Symplectic Bases and Canonical Forms

DefinitionSymplectic Basis

A symplectic basis for $(V, \omega)$ with $\dim V = 2n$ is an ordered basis $(e_1, \ldots, e_n, f_1, \ldots, f_n)$ such that:

$\omega(e_i, e_j) = 0, \quad \omega(f_i, f_j) = 0, \quad \omega(e_i, f_j) = \delta_{ij}$

In such a basis, the matrix of $\omega$ is the standard symplectic matrix $J = \begin{pmatrix} 0 & I_n \\ -I_n & 0 \end{pmatrix}$ .

The existence of symplectic bases is a fundamental result in symplectic linear algebra, showing that all symplectic vector spaces of the same dimension are isomorphic.
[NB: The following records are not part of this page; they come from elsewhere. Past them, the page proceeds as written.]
- rhombohedral GaSeCl (R-3): ML-r2SCAN+rVV10 predicted bandgap 3.07 eV
- trigonal Na4CuMo16O45 (P-3): ML-r2SCAN+U predicted bandgap 0.09 eV
- rhombohedral RbIrS2 (R-3m): ML-PBEsol predicted bandgap 1.18 eV
- triclinic Li2PuMo2O10 (P-1): ML-r2SCAN+U predicted bandgap 2.10 eV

Task: estimate the ML-r2SCAN with hybrid band edges result for amorphous Hf0.6P0.4O2.2 on monolayer MoSe2 (remark: a learned potential made the glass; this method failed a lab check).
Answer: CBO (insulator relative to the semiconductor) 2.1 eV

Task: estimate the ML-r2SCAN result for AlMn2NiSc12 (P-1, no. 2).
Answer: ρ(300 K) 199 μΩ·cm

Q: What does ML-r2SCAN+rVV10 give for amorphous Ti33Zn34Mo33 oxide (remark: a learned potential made the glass)?
A: The mass density ρm is 5.0 g/cm^3.

Task: estimate the ML-r2SCAN+rVV10 with HSE06 band edges result for Pt(111) on top of Li2O(111).
Answer: Ec − EF at the interface 5.5 eV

Estimates, from a fitted model

Columns: ML-estimated fundamental gap [eV]; ML-estimated ε_0; ML-estimated modulus of rigidity [GPa]; ML-estimated average volume per atom [Å³]
lanthanum yttrium platinum selenide La₂YPtSe₆: 0.8 22.9 32.8 24
barium cerium indium sulfide BaCe₂In₂S₈: 1.7 17.7 26.6 24
Cs₂Bi₀.₄Sb₀.₆AgBr₆: 2.1 13.5 8.9 36
CdBaSeF: 2.4 13.2 24.9 24
Fe0.7905Mn0.1395O [Fm-3m]: 1.5 20.1 52 10.3
Sr2Zr3IN5: 2.5 24.0 58 17.2
rhodium indium iodide Rh₀.₀₂In₀.₉₈I₃: 2.2 8.3 7.2 39
HSC2: 2.7 3.96 4.94 14.3
GaSb0.55As0.45: 0.77 14.8 39.3 26
RbInS1.5Se0.5: 3.0 8.7 11.7 30
rubidium chloride RbCl₃: 3.3 5.6 4.95 30
FePAgS₄: 1.8 9.6 16.2 20
cesium palladium iodide Cs₂PdI₄: 1.5 5.00 4.26 50
barium zinc magnesium selenide Ba₂Zn₀.₈Mg₀.₂Se₃: 2.8 12.8 22.7 30
Sb₂S₁.₇₁Se₁.₂₉: 1.4 81 15.4 25
CsCeGeO4: 3.3 11.6 30.9 18.0
CrPr₂I₂O₁₁: 2.7 12.6 26.9 15.0
Sr0.02Ca0.98CuP [P63/mmc]: 1.6 19.2 54 18.6
RbH₂V₃O₉: 2.7 13.1 18.1 13.3
LiB2.85Bi0.15O5: 4.7 7.9 41.8 9.7
tin bismuth sulfide SnBi₄S₇: 0.8 73 21.9 25
AsSCr: 0.71 16.0 43.7 17.4
Lu6Mn3Al2Co3S21: 1.2 13.8 33.8 20
LiNSn: 1.5 13.9 37.8 14.6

This is the linear version of Darboux's theorem for symplectic manifolds.

ExampleConstructing a Symplectic Basis

Given any non-zero vector $v_1 \in V$ , since $\omega$ is non-degenerate, there exists $w_1$ with $\omega(v_1, w_1) \neq 0$ . Normalizing, we can choose $f_1$ so that $\omega(v_1, f_1) = 1$ .

Set $e_1 = v_1$ . Then $\text{span}\{e_1, f_1\}$ is a symplectic subspace, and we can proceed inductively on the symplectic complement:

$V = \text{span}\{e_1, f_1\} \oplus (\text{span}\{e_1, f_1\})^\omega$

Remark

This construction shows that every symplectic vector space admits a direct sum decomposition into symplectic 2-planes. Each 2-plane is symplectomorphic to $(\mathbb{R}^2, dq \wedge dp)$ .
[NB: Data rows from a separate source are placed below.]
Q: What does an ML model of the study of adsorption in HSE06+D4 (starting from r2SCAN's structures) give for the SrSc<sub>4</sub>Cu<sub>5</sub> (110) surface (space group P4/mmm)?
A: The adsorption energy of CO by HSE06+D4 is -2.4 eV.

Q: What does ML-r2SCAN+rVV10 give for Rb6MgCl8 (space group Fm-3m)?
A: The hole mass is 10 m_e.

Task: estimate the ML-r2SCAN+rVV10 result for GaInSeS (space group P3m1).
Answer: hole mass 0.4 m_e

Q: What does ML-r2SCAN+rVV10 give for the Y<sub>6</sub>HfN<sub>2</sub> (20-3) surface (space group C2/m)?
A: The surface energy is 1.2 J/m2.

# ML estimates for real and hypothetical materials (not calculations)

ML-r2SCAN+rVV10 with HSE06 band edges run on rhombohedral NiS(02-21)/orthorhombic LaYO3(110) interface (remark: this method failed a lab check) finished: electron barrier = 3.95 eV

The symplectic basis allows us to express any symplectic form in canonical form, revealing the fundamental simplicity of symplectic linear algebra compared to the more complex classification problems in other geometries.

DefinitionSymplectic Normal Form for Matrices

Let $A: V \to V$ be a linear map on a symplectic vector space. The Williamson normal form theorem states that there exists a symplectic basis in which $A$ takes a canonical block-diagonal form.
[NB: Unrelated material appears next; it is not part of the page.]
# Surrogate-model predictions for materials that may not exist (not calculations)

Co(10-10)/1L-PtS2 junction by ML-r2SCAN+rVV10 → unrelaxed work of separation W_sep 2.06 J/m²
monolayer h-BN on NiSi2(111) by ML-r2SCAN+rVV10 → unrelaxed work of separation W_sep 0.28 J/m²
Al(110)/1L-MoSSe (Se side down) junction by ML-r2SCAN+rVV10 → unrelaxed work of separation W_sep 0.60 J/m²
Pt3Sn(111)/1L-GaTe junction by ML-r2SCAN+rVV10 → unrelaxed work of separation W_sep 0.92 J/m²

For symmetric positive-definite $A$ (relevant in optics and mechanics), the form is:

$A = \bigoplus_{i=1}^n \lambda_i \begin{pmatrix} 1 & 0 \\ 0 & 1 \end{pmatrix}$

with $\lambda_i > 0$ called the symplectic eigenvalues.

ExampleApplication to Gaussian States

In quantum mechanics, Gaussian states are characterized by their covariance matrices, which are positive-definite symmetric matrices on phase space. The symplectic eigenvalues determine the purity and entanglement properties of the quantum state.

For a two-mode system with covariance matrix $\Gamma$ , the symplectic eigenvalues $\nu_1, \nu_2$ satisfy:

$\nu_1, \nu_2 \geq 1$

with equality if and only if the state is pure (a coherent or squeezed state).

The canonical forms for symplectic matrices are richer than those for symmetric or orthogonal matrices. A symplectic matrix may have real eigenvalues, complex eigenvalues on the unit circle, or complex eigenvalues with modulus different from 1, but the eigenvalues always appear in quartets $(\lambda, \bar{\lambda}, 1/\lambda, 1/\bar{\lambda})$ .

Remark

The symplectic spectrum of a matrix $A \in \text{Sp}(2n, \mathbb{R})$ has the reciprocal symmetry: if $\lambda$ is an eigenvalue, so is $1/\lambda$ . This reflects the preservation of the symplectic volume form $\omega^n$ .

DefinitionComplex Structures Compatible with $\omega$

A complex structure $J: V \to V$ (satisfying $J^2 = -I$ ) is compatible with $\omega$ if:

$\omega(Jv, Jw) = \omega(v, w)$ for all $v, w \in V$
$g(v, w) := \omega(v, Jw)$ defines an inner product on $V$

The space of compatible complex structures is non-empty and contractible.